[Sidenote: Major and minor.]
[Music illustration: Hur-rah! A-las!]
[Sidenote: Music and movement.]
How near a large number of suggestions, which are based wholly upon experience or association of ideas, lie to the popular fancy, might be illustrated by scores of examples. Thoughts of religious functions arise in us the moment we hear the trombones intone a solemn phrase in full harmony; an oboe melody in sixth-eighth time over a drone bass brings up a pastoral picture of a shepherd playing upon his pipe; trumpets and drums suggest war, and so on. The delineation of movement is easier to the musician than it is to the poet.
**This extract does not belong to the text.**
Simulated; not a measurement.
{"material": "amorphous Ti₅₆Zr₃₅Al₉ oxide", "nominal_atomic_percent": {"Al": 3.05, "O": 66.16, "Ti": 18.95, "Zr": 11.84}, "how_its_cells_were_made": "The learned potential PET-MAD-S 1.6 cooled 6 melts of about 100 atoms (starting temperature 3300 to 3700 K) at 72 to 82 K/ps, with its pressure corrected to DFT's, to 45% of their starting temperature, and then to 300 K in a few ps. VASP, in r²SCAN+rVV10 without spin, then relaxed each glass's atoms and volume at 0 K. Springs kept the hot anions from pairing. So fast a quench leaves more disorder than a real glass has, and the composition may really crystallise or unmix.", "cell": "Number 1 of 6. One cell's values scatter about the glass's.", "atoms_in_the_cell": {"Al": 4, "O": 68, "Ti": 19, "Zr": 12}, "structure": {"method": "A learned potential's quench, last relaxed in r²SCAN+rVV10 by our DFT code.", "cubic_cell_side_angstrom": 10.559, "positions_angstrom": {"Al": [[8.95, 1.03, 1.11], [8.19, 6.59, 1.13], [0.95, 0.18, 10.31], [10.41, 0.39, 7.73]], "O": [[5.37, 4.75, 6.98], [7.19, 3.09, 9.04], [0.4, 3.82, 10.45], [8.32, 1.1, 2.85], [4.5, 7.31, 7.92], [10.4, 10.52, 1.11], [3.64, 3.38, 4.76], [3.8, 6.75, 1.59], [0.9, 4.49, 7.12], [5.48, 5.02, 9.45], [9.32, 1.87, 7.37], [3.64, 10.37, 8.4], [6.13, 8.24, 9.87], [8.65, 6.83, 2.86], [4.89, 5.62, 4.18], [9.12, 2.69, 4.61], [0.48, 1.09, 3.4], [1.24, 8.95, 9.98], [9.39, 5.59, 5.57], [4.5, 2.16, 9.04], [7.54, 10.47, 0.75], [3.14, 5.46, 6.59], [7.28, 7.6, 5.07], [2.47, 1.05, 0.2], [9.38, 4.37, 8.58], [6.64, 0.47, 8.3], [7.64, 6.28, 7.72], [6.2, 10.03, 4.02], [1.11, 9.46, 7.59], [7.59, 3.66, 6.54], [9.55, 9.63, 3.73], [10.17, 4.6, 3.09], [8.58, 7.86, 10.46], [5.01, 1.23, 0.81], [8.34, 4.86, 0.83], [9.74, 2.66, 1.59], [5.24, 9.41, 1.75], [6.49, 6.85, 1.77], [2.2, 3.09, 2.56], [2.64, 4.07, 9.07], [7.27, 4.87, 4.0], [8.05, 8.77, 7.16], [4.31, 8.08, 4.25], [2.22, 9.52, 1.77], [5.29, 9.74, 6.32], [10.21, 6.99, 8.01], [10.37, 7.84, 5.44], [0.61, 7.81, 2.48], [9.53, 9.87, 8.97], [2.6, 8.08, 6.26], [1.12, 2.87, 5.3], [1.74, 5.39, 1.58], [3.48, 0.6, 5.57], [2.08, 6.08, 4.18], [2.47, 6.59, 9.24], [10.55, 0.21, 5.94], [0.26, 6.66, 10.51], [4.7, 4.04, 1.44], [7.21, 2.53, 1.15], [9.11, 1.66, 10.0], [7.88, 0.52, 5.75], [2.9, 2.21, 7.22], [0.98, 1.21, 8.84], [1.89, 9.8, 4.25], [3.95, 0.59, 3.04], [3.64, 8.72, 10.49], [5.72, 2.06, 6.42], [6.29, 2.51, 3.62]], "Ti": [[9.41, 0.79, 4.48], [0.53, 9.75, 2.76], [9.0, 3.42, 10.17], [3.68, 10.4, 1.08], [2.42, 3.7, 6.28], [2.68, 2.24, 9.12], [10.14, 8.07, 9.47], [6.85, 4.71, 8.06], [4.46, 0.86, 7.19], [5.18, 7.89, 0.8], [1.04, 9.14, 5.77], [4.39, 9.85, 4.47], [0.7, 3.83, 1.79], [6.99, 9.44, 5.76], [7.44, 1.78, 7.29], [6.77, 6.57, 3.65], [3.38, 6.73, 5.21], [4.08, 5.67, 8.31], [8.81, 7.11, 6.66]], "Zr": [[3.48, 4.88, 2.64], [9.75, 3.69, 6.33], [6.28, 0.77, 2.36], [2.0, 7.48, 0.91], [8.23, 3.36, 2.84], [0.79, 5.22, 9.05], [5.62, 3.05, 10.53], [2.32, 1.59, 4.08], [10.41, 6.47, 3.84], [2.85, 8.55, 8.38], [5.75, 3.75, 5.11], [7.49, 9.61, 9.52]]}}, "density": {"method": "The volume that VASP's r²SCAN+rVV10 gave after the learned potential's quench.", "known_error": "It was 4% from the measured density (root mean square) in 45 oxide glasses and dense films.", "g_per_cm3": 4.51}, "thermal_conductivity": {"method": "Calculated by the harmonic theory of Allen and Feldman, in r²SCAN+rVV10 without spin, by our plane-wave PAW DFT code. That relaxed the cell's atoms again at its volume, to 0.003 eV/Å, and found its force constants by perturbation theory, at 500 eV and Γ. They were interpolated to 4×4×4 wavevectors, with the long-ranged forces of the Born charges. A mode's diffusivity sums its couplings to the others by the heat flux, and we gave that sum's delta function a Gaussian's standard deviation of 1.2 meV, which is four spacings of the lower half of the modes. The modes have Bose–Einstein statistics, and the structure is frozen at every temperature. Anharmonicity, the long free paths of sound waves, any electrons' heat and a film's interfaces are left out.", "known_error": "It usually reads low, and it failed its check on films. For about 55 bulk oxide glasses at room temperature, it gave a median 0.8 of the measured value, and 0.65 to 1.1 for eight in ten. About a quarter of those were measured as diffusivities, which we multiplied by our own heat capacities. For 19 oxide and nitride films the median was 0.8 too, but that range was 0.5 to 1.6, and it predicted the changes between one laboratory's films no better than assuming none. In–Zn and In–Ga–Zn oxides read 0.45 to 0.75, and no oxide of Hf or Zr could be checked. Other temperatures are nearly unchecked, and the cold values can be much lower still, as Si₃N₄'s was at 100 K.", "at_300_k_w_per_m_k": 1.14, "along_x_y_and_z_at_300_k_w_per_m_k": [1.16, 1.21, 1.06], "by_temperature_w_per_m_k": {"100 K": 0.503, "150 K": 0.743, "200 K": 0.921, "250 K": 1.05, "300 K": 1.14, "400 K": 1.26, "500 K": 1.33, "600 K": 1.37}}, "dielectric_response": {"method": "Perturbation theory in r²SCAN+rVV10 by our DFT code, on a shifted 2×2×2 mesh, with the ions' part from the harmonic modes at Γ. One soft mode can dominate that part in a cell.", "known_error": "These weren't themselves checked against measurements. In 356 oxide cells both constants were a median 2% above those of a method in VASP, whose static constant erred by about 25% against measured oxides. That one was 1.6 to 1.8 times too high for five of nine films with much La or Zr, and only 0.4 to 0.6 of the four highest measured constants, those of Nb₂O₅, SrTa₂O₆, LaLuO₃ and a bismuth borate.", "electronic_dielectric_constant": 5.03, "static_dielectric_constant": 26.9, "mean_born_charges_e": {"Al": 3.26, "O": -2.54, "Ti": 4.95, "Zr": 5.48}}, "run_times": ["r²SCAN+rVV10 relaxation, perturbation theory with a field and Allen–Feldman sums in our DFT code (103 atoms): 538 s on 16 vCPUs (AMD EPYC)."]}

Handel, who has conveyed the sensation of a “darkness which might be felt,” in a chorus of his “Israel in Egypt,” by means which appeal solely to the imagination stirred by feelings, has in the same work pictured the plague of frogs with a frank naivete which almost upsets our seriousness of demeanor, by suggesting the characteristic movement of the creatures in the instrumental accompaniment to the arioso, “Their land brought forth frogs,” which begins thus:
[Sidenote: Handel’s frogs.]
[Music illustration]
[Sidenote: The movement of water.]
We find the gentle flux and reflux of water as if it were lapping a rocky shore in the exquisite figure out of which Mendelssohn constructed his “Hebrides” overture:
[Music illustration]
and in fancy we ride on mighty surges when we listen to the principal subject of Rubinstein’s “Ocean” symphony:
[Music illustration]
In none of these instances can the composer be said to be imitative. Music cannot copy water, but it can do what water does, and so suggest water.
[Sidenote: High and low.]
Some of the most common devices of composers are based on conceptions that are wholly arbitrary. A musical tone cannot have position in space such as is indicated by high or low, yet so familiar is the association of acuteness of pitch with height, and gravity of pitch with depth, that composers continually delineate high things with acute tones and low things with grave tones, as witness Handel in one of the choruses of “The Messiah:”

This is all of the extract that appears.